To obtain a visitor pass, people will have to present a REAL ID or two forms of identification.
Congress passed the REAL ID Act in 2005 in response to the Sept. 11, 2001, terrorist attacks. Beginning in October 2020, a REAL ID will be required for all commercial air travel and for visitors to federal buildings, nuclear facilities and military installations that don't already require them.
In North Carolina, people can obtain a REAL ID through the state Division of Motor Vehicles, much like applying for a driver's license. But there are more stringent identification requirements, and several documents are needed:
- One document to prove identity, such as a birth certificate, a valid U.S. passport or immigration documents
- One document to verify birth, such as a birth certificate, a valid U.S. passport or immigration documents
- One document to confirm a Social Security number, such as a Social Security card or a W-2 form
- Two documents to establish residency in North Carolina, such as a utility bill, a vehicle registration card or a bank statement
North Carolina doesn't require people to obtain a REAL ID, but those who don't will need to present two forms of identification to board a plane or get on a military base once the new rules go into effect in three years.
"Some states have made it mandatory. North Carolina certainly didn't want to force everyone who might not necessarily travel by air or who might not conduct business at a military base or a federal facility," DMV spokeswoman Patrice Bethea said Wednesday.
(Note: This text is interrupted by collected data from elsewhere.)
First-principles data

- InTe2 [P-3m1, no. 164], biaxially strained by -1% in the (10-10) plane: HSEsol calculated energy gap 0.00 eV
- MoC (molybdenum monocarbide) [P63/mmc, no. 194]: DFT-PBEsol aggregate compressional wave velocity VP 7.288 km/s, transverse wave speed cT in a polycrystalline solid 3.376 km/s, Debye characteristic temperature from elastic data 498.4 K [experimental value: MoC (phase not stated): Debye temperature = 620 K]
- Cd3HgSTe3 [R3m, no. 160]: DFT-PBEsol density 7.864 g/cc, average nearest-neighbor distance ⟨dNN⟩ 2.902 Å, a-axis lattice constant 4.115 Å, cell length c 41.15 Å, average nearest-neighbor distance at the 6-coordinate Cd site 2.913 Å
- HfTa6P4 [P-6m2, no. 187]: MACE-MPA-0 (machine-learned potential) (remark: without LO-TO splitting) highest optical phonon frequency at Γ 433 1/cm
- BiAs7O12 [P1]: r²SCAN+D3(BJ) volume per atom 15.3 Å^3/atom
- MgZnGa2Al2O8 [Imm2], -0.5% biaxial strain in the (001) plane: DFT-HSE06 strong-absorption edge at α = 10 × 10⁴ cm⁻¹ 6.343 eV, R(589 nm) 7.181 %, refractive index at a wavelength of 589 nm 1.732, k (589 nm) 0.000, refractive index at a wavelength of 193 nm 1.957, k (193 nm) 0.163
- Mo3CAs [Cmcm, no. 63], biaxially strained by +1.5% in the (001) plane: DFT-r2SCAN maximum first-shell bond length around molybdenum 2.140 Å, strain perpendicular to the (001) plane -1.199 %
- Mn5Ni7 [Cmmm, no. 65]: MACE-MPA-0 (machine-learned potential) (remark: without LO-TO splitting) highest optical phonon frequency at Γ 201 1/cm
- Nb4PbC2 [R-3m, no. 166]: PET-MAD-S 1.6 (machine-learned potential) (remark: without LO-TO splitting) highest optical phonon frequency at Γ 580 1/cm
- PbSnTe2 [Amm2, no. 38]: vdW-DF2 (remark: doubtful: it includes the strain energy of another functional's geometry) formation energy from the elements -0.24 eV per atom
- NiCuAl4 [P3m1, no. 156]: optB88-vdW N(E) within ~0.2 eV of EF 0.345 states/eV per atom
- TiMnO4 [P21/c, no. 14], biaxially strained by +2% in the (001) plane: SevenNet-0 (machine-learned potential) volume per atom 10.5 Å^3/atom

Task: estimate the DFT (PBEsol) result for Ti2SiSn (space group Pmmm).
Answer: mass per unit volume 6.054 g cm⁻³, average nearest-neighbor distance 2.738 Å, lattice parameter along the a axis 3.784 Å, lattice parameter b 3.957 Å, unit-cell edge length c 4.443 Å and average of the 12 shortest interatomic distances from the Sn site 2.877 Å

Q: What does DFT (PBEsol) give for CrWN$_2$ (space group Cm, No. 8)?
A: The formation enthalpy is -0.16 eV per atom.

Task: estimate the DFT (PBEsol) result for Sr$_2$HfTiO$_6$ (space group P4/mmm, No. 123) (-1% biaxial strain in the (001) plane).
Answer: out-of-plane strain normal to (001) 0.505 %

Task: estimate the DFT (PBEsol) result for Ge$_6$SSe$_3$Te$_2$ (space group C2/m, No. 12).
Answer: theoretical band gap 0.00 eV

Bethea added, however that a REAL ID "will just make it easier because it will be the only form of identification that they'll need.
"We'd hate for someone to show up to an airport or to a military base to conduct any business or to fly out with family on vacation and they don't have the proper documentation," she said.
Terry Perrone said she knew nothing about REAL IDs until she got a notice in the mail, and she was a bit confused about the requirements.
"It'd be nice to know that that information was more readily accessible for all people so no one has the confusion that I have," Perrone said.
A REAL ID costs $13 for people seeking a duplicate driver's license, or people can wait to obtain one when renewing their licenses, authorities said.
When military installations begin enforcing the stricter requirements in January, the U.S. Department of Homeland Security suggests people contact specific facilities to find out what their requirements are.